E/CursorWindow(32705): Bad request for field slot 0,0. numRows = 0, numColumns = 4
E/jsonstore-core(32705): error while dispatching action "allDirty"
E/jsonstore-core(32705): java.lang.IllegalStateException: get field slot from row 0 col 0 failed
E/jsonstore-core(32705): at net.sqlcipher.CursorWindow.getLong_native(Native Method)
E/jsonstore-core(32705): at net.sqlcipher.CursorWindow.getLong(CursorWindow.java:381)
E/jsonstore-core(32705): at net.sqlcipher.AbstractWindowedCursor.getLong(AbstractWindowedCursor.java:110)
E/jsonstore-core(32705): at net.sqlcipher.AbstractCursor.moveToPosition(AbstractCursor.java:195)
E/jsonstore-core(32705): at net.sqlcipher.AbstractCursor.moveToNext(AbstractCursor.java:257)
================
> YOUR TASK
Which Java source file references, each with its line number, appear in parentheses in the error log above? List all four in order of appearance.

> DATASET SECTION
================
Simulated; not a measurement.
{"formula": "SrAl2Se4", "space_group": "Cccm", "property": "point defect", "of": {"defect": "Si on Al's site"}, "method": {"name": "HSE06 supercell at one k-point, with the atoms held where r²SCAN+rVV10 left them after a search in PBEsol, and corrected for its size", "program": "VASP 6.6.1, with our DFT code for the band gap and the permittivities, and pydefect 0.10.1 for the correction"}, "notes": ["Charges from +1 to −3 were calculated, in a supercell of 56 atoms whose images lie 12.4 Å apart. There, at one mean-value k-point, away from Γ, VASP relaxed 19 defect structures with PBEsol, and then, with r²SCAN+rVV10, the best at each charge that the defect held. A relaxation stops, often at its first step in the second functional, once it is predicted to gain under 4 meV more in the first or 8 meV in the second, and that gain is counted. One that runs out of steps may have up to 50 meV left. The size correction (after Kumagai and Oba) uses a static permittivity of 7.9 to 9.6 by axis.", "Only the nearest neighbours are listed, so longer bonds may be left out.", "The remaining notes are on the crystal's structure and ground state.", "The gap in r²SCAN+rVV10 is typically 20 to 30% too narrow, by our tests."], "caution": "Some of these results are doubtful; see the notes after them.", "structure": {"cell": {"a": 6.204, "b": 10.927, "c": 10.959}, "sites": [["Sr", "4a", 0, 0, 0.25], ["Al", "8l", 0.001, 0.2591, 0], ["Se", "8k", 0.25, 0.25, 0.1672], ["Se", "8l", 0.2365, 0.9167, 0]], "relaxed_in": "r²SCAN+rVV10", "starting_structure": "a calculated one from the Materials Project"}, "values": {"host_band_gap_eV": 4.1, "stable_charges": [1, -1, -3], "further_charges_may_be_stable": true, "transition_levels": [{"charges": "+1/-1", "above_valence_band_eV": 2.87, "below_conduction_band_eV": 1.23}, {"charges": "-1/-3", "above_valence_band_eV": 3.74, "below_conduction_band_eV": 0.36}]}, "ground_state": {"method": "r²SCAN+rVV10", "program": "our DFT code", "energy_above_hull_meV_per_atom": 0, "magnetic_order": "none"}, "notes_on_the_results": {"notes": ["VASP then ran HSE06 on five of the defect's structures and on the perfect cell, with the atoms held. Those are the states that were stable in r²SCAN or might become so, and the hybrid hasn't tested any other charge. The valence-band top is the perfect cell's highest level, moved by r²SCAN's step from its k-point to the true top, and the gap of 4.1 eV is HSE06's by our DFT code.", "As the Fermi level rises through the gap, the defect's charge goes from +1 to −1, then −3. (+1/−1) lies 2.87 eV above the valence-band top and 1.23 eV below the conduction-band bottom. It takes more than one electron at once, but there the charge 0 lies 0.04 eV higher, so near that a negative U isn't shown. (−1/−3) lies 3.74 eV above the valence-band top and 0.36 eV below the conduction-band bottom. It takes more than one electron at once (negative U), and there the charge −2 lies 0.15 eV higher.", "Counting from the valence-band top, the study from r²SCAN+rVV10's energies, in the same gap, has (+1/0) at 2.83 eV; (0/−1) at 2.89 eV; (−1/−3) at 3.76 eV.", "At a charge of +1, it has 4 Se at 2.30 Å, where Al had 4 Se at 2.38 to 2.42 Å. At a charge of −1, it has 3 Se at 2.43 Å, where Al had 4 Se at 2.38 to 2.42 Å (of which 1 Se is now 3.09 Å away), and lies 0.4 Å off the site, and one Se atom has moved 0.8 Å away from the defect's site. At a charge of −3, it has 2 Se at 2.37 to 2.50 Å and 1 Al at 2.46 Å, where Al had 4 Se at 2.38 to 2.42 Å (of which 2 Se are now 3.25 to 3.28 Å away), and lies 0.7 Å off the site, and 2 Se atoms have moved 0.8 to 1.0 Å off their sites.", "HSE06 often makes so wide a gap too narrow, by a few tenths of an eV or, in the widest, by over 2 eV, so levels may lie further from one edge or both than is given, and one just inside the true gap may be missed."], "on_the_method": {"known_error": "Twenty donors' levels were 0.13 eV from measured ones on average, but the eight deeper than 0.1 eV were 0.3 off and the worst 1.2."}}, "run_times": {"this_property": ["Our DFT code, r²SCAN single point, 2 runs (14 atoms): 10 s (32 k-points) and 17 s (108 k-points) on 4 vCPUs (AMD EPYC).", "Our DFT code, r²SCAN single point with band energies (14 atoms, 32 k-points, bands at 57 k-points): 11 s on 16 vCPUs (AMD EPYC).", "Our DFT code, r²SCAN single point with band energies (14 atoms, 32 k-points, bands at 26 k-points): 15 s on 4 vCPUs (AMD EPYC).", "Our DFT code, HSE06 single point with band energies (14 atoms, 18 k-points, bands at 5 k-points): 47 s on 16 vCPUs (AMD EPYC).", "Our DFT code, r²SCAN single point with band energies (14 atoms, 75 k-points, bands at 4 k-points): 9 s on 4 vCPUs (AMD EPYC).", "Our DFT code, r²SCAN DFPT Γ-point phonons, permittivity and Born charges with their ground state (14 atoms, 32 k-points, further k-points of its own for the field's response): 22 s on 16 vCPUs (AMD EPYC).", "pydefect, finite-size charge corrections, 24 runs: 2 to 3 s each on 4 vCPUs (AMD EPYC), summing to 57 s.", "Its runs, timed or not, include those on the perfect crystal, and the semilocal search for the defect's structures."]}}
================
> ANSWER FOR THE TASK
- CursorWindow.java:381
- AbstractWindowedCursor.java:110
- AbstractCursor.java:195
- AbstractCursor.java:257